Experienced business owners know that well trained employees are key-92% responded as such.
But you are just starting out and do not even have the staff to train.
That leaves one person to need training: yourself. You have been working in your business but it might be time to work on your business. One part of working on your business is to assess what you are doing well and what you need to do better.
In rural communities there are an increasing number of ways to take in training and development opportunities. You may feel most comfortable with taking in an Online Course or Webinar from the comfort of your home. This is an option for many clients that feel that they are too pressed for time to attend an in-person event.
Others Entrepreneurs may be able to fit in a learning opportunity over the lunch hour at an event being put on by their local Community Futures or Chamber of Commerce. This is a reasonable way to both network with potential clients and learn about key information related to the topic of the day. It is a quick and inexpensive way to gage it is a topic you need to pursue in an in-depth approach.
Additionally, there are often ½ day, full day or longer learning opportunities that are able to expand on topics that you are looking to learn about to apply to your business plan. These are also an opportunity to build your network and pursue business opportunities.
There is not a single best way to seek out business training and skill development. It is accumulated over time. Community Futures knows the that clients that work both in and on their business are the clients that carry less stress and are mitigating unforeseen risks to their business.
How to measure success?
There are both tangible and intangible measures. For some businesses, it is all about ROI-Return on Investment.
Return on Investment = Change in Cost of Activity/Total Cost of Training x 100%
As an example: Say you attend a workshop on” How to Handle Customer Complaints”.
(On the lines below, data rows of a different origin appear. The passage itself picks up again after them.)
Al 2.551 -14.22 6.438
Al -7.61 -11.054 6.431
Al -2.524 -11.052 6.436
Al 2.537 -11.048 6.443
Al 2.554 -7.894 6.437
N -0.634 -14.087 6.498
N -0.645 -11.163 6.496
N -5.732 -10.945 6.492
N 4.398 -10.936 6.524
N -5.738 -8.023 6.501
N 4.425 -8.005 6.501
Al -2.521 -7.93 6.454
N -0.641 -7.793 6.502
N -0.599 -4.855 6.517
Al 7.719 -11.08 6.564
Al 0.011 -14.187 8.239
N 1.923 -14.193 8.248
Al 5.091 -14.231 8.245
N -8.233 -11.07 8.247
Al 0.001 -11.068 8.239
Al -5.081 -11.035 8.234
N -3.163 -11.033 8.241
Al 5.079 -11.033 8.243
Al 0.01 -7.879 8.241
N 1.921 -7.875 8.247
Al 5.091 -7.912 8.237
N -3.163 -14.218 8.251
Al -10.135 -11.07 8.254
N 1.91 -11.069 8.253
N 7.001 -11.035 8.289
N -3.164 -7.918 8.254
N -0.697 -12.63 9.004
N -5.775 -9.475 9.008
N 4.391 -9.47 9.009
N -0.695 -6.315 9.002
Al -2.476 -15.776 9.141
N -0.554 -15.786 9.143
Al 2.511 -15.788 9.136
Al -7.554 -12.632 9.132
N -5.638 -12.631 9.144
Al -2.585 -12.628 9.13
Al 2.607 -12.63 9.133
N 4.527 -12.632 9.145
Al 7.587 -12.64 9.149
Al -2.478 -9.475 9.13
N -0.559 -9.473 9.145
Al 2.502 -9.472 9.133
In -5.047 -15.788 10.955
In -10.131 -12.626 10.952
In 0.044 -12.632 10.952
N -2.933 -9.464 10.951

A periodic cell (Al56In8N64Ni, charge +1, atomic moments summing to 0.9 μB), relaxed in r2SCAN:
129
Lattice="-10.1702 -6.3149 -0.003 10.1702 -6.3149 0.003 0.0301 -6.3149 10.9582" pbc="T T T"
In 0 -12.623 0.004
N -2.973 -9.472 0.017
N 1.92 -9.473 0.044
In 5.088 -9.472 0.029
N -8.06 -6.299 -0.002
Al -5.106 -6.311 0.036
N -3.163 -6.321 0.034
In 0 -6.322 0.004
N 2.11 -6.331 0
Al 5.064 -6.318 0.039
N 7.007 -6.308 0.037
N -2.976 -3.158 0.005
Al -0.03 -3.157 0.034
N 1.927 -3.158 0.023
Al -0.034 -9.472 0.052
Al -7.629 -7.875 0.919
Al 2.541 -4.755 0.921
Al 2.551 -11.05 0.963
Al -2.543 -11.045 0.969
N -0.666 -10.942 1.023
N -0.666 -8.003 1.023
Al -2.544 -7.899 0.969
Al 2.551 -7.895 0.963
Al 7.618 -7.892 0.955
N -5.755 -7.772 0.991
N 4.428 -7.774 1.029
N -5.742 -4.855 1.026
N 4.415 -4.858 0.994
Al -2.553 -4.737 0.952
N -0.681 -4.625 0.996
N -0.681 -1.69 0.997
N -8.324 -7.864 2.707
Al -5.11 -7.876 2.729
Al 10.115 -7.884 2.734
N 1.846 -4.767 2.709
Al 5.06 -4.755 2.731
Al -0.055 -4.747 2.731
Al 5.077 -11.075 2.772
N -3.195 -11.05 2.782
Al 0.016 -11.033 2.752
N 1.925 -11.037 2.768
N -3.195 -7.896 2.782
Al 0.016 -7.912 2.752
N 1.925 -7.909 2.767
Al 5.078 -7.87 2.772
N 6.997 -7.869 2.774
N -3.174 -4.761 2.771
Al -7.753 -9.473 3.433
N -5.847 -9.473 3.484
N -0.649 -9.472 3.495
N -5.789 -6.334 3.538
N 4.382 -6.297 3.542
N -0.693 -3.158 3.508
Al 2.494 -12.628 3.643
Al 2.494 -6.318 3.642
Al -2.496 -12.616 3.66
N -0.577 -12.619 3.668
Al -2.533 -9.473 3.654
Al 2.596 -9.473 3.664
N 4.522 -9.472 3.671
Al 7.57 -9.473 3.654
Al -2.497 -6.329 3.66
N -0.578 -6.325 3.667
Al -6.075 -9.473 5.294
N -7.972 -9.473 5.425
In -5.036 -12.589 5.488
N -2.926 -12.633 5.502
Al 0.021 -12.639 5.502
N 1.957 -12.631 5.496
N -2.672 -9.472 5.535
In -0.004 -9.472 5.48
N 2.136 -9.473 5.491
Al 5.085 -9.472 5.517
N 7.047 -9.472 5.51
In -5.037 -6.356 5.488
N -2.926 -6.312 5.502
Al 0.021 -6.305 5.502
N 1.957 -6.314 5.496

You pay $100 to attend. It takes you one hour to attend the course. In the following month, using the skills you learned, you are able to reduce the time required to deal with resolving complaints and 4 hours and your hourly wage you charge is $50 per hour. You now have 4 extra hours to put toward offering your services.
Return on Investment: $200 (Wages earned in 4 new available hours)
$150 (Attendance Fee plus 1 hour of your time)
X100% = 133%
That’s a positive return on your investment. Anything over 100% is a positive return on you investment.
What about the intangible? In our example, do you think the entrepreneur is more confident about their skill set? Do they feel that there is now less on their plate to deal with? Is the business improving it’s reputation?
These are all intangible improvements but very much important ones to consider.
Community Futures is always thrilled when we get the chance to help our clients improve how they run their business.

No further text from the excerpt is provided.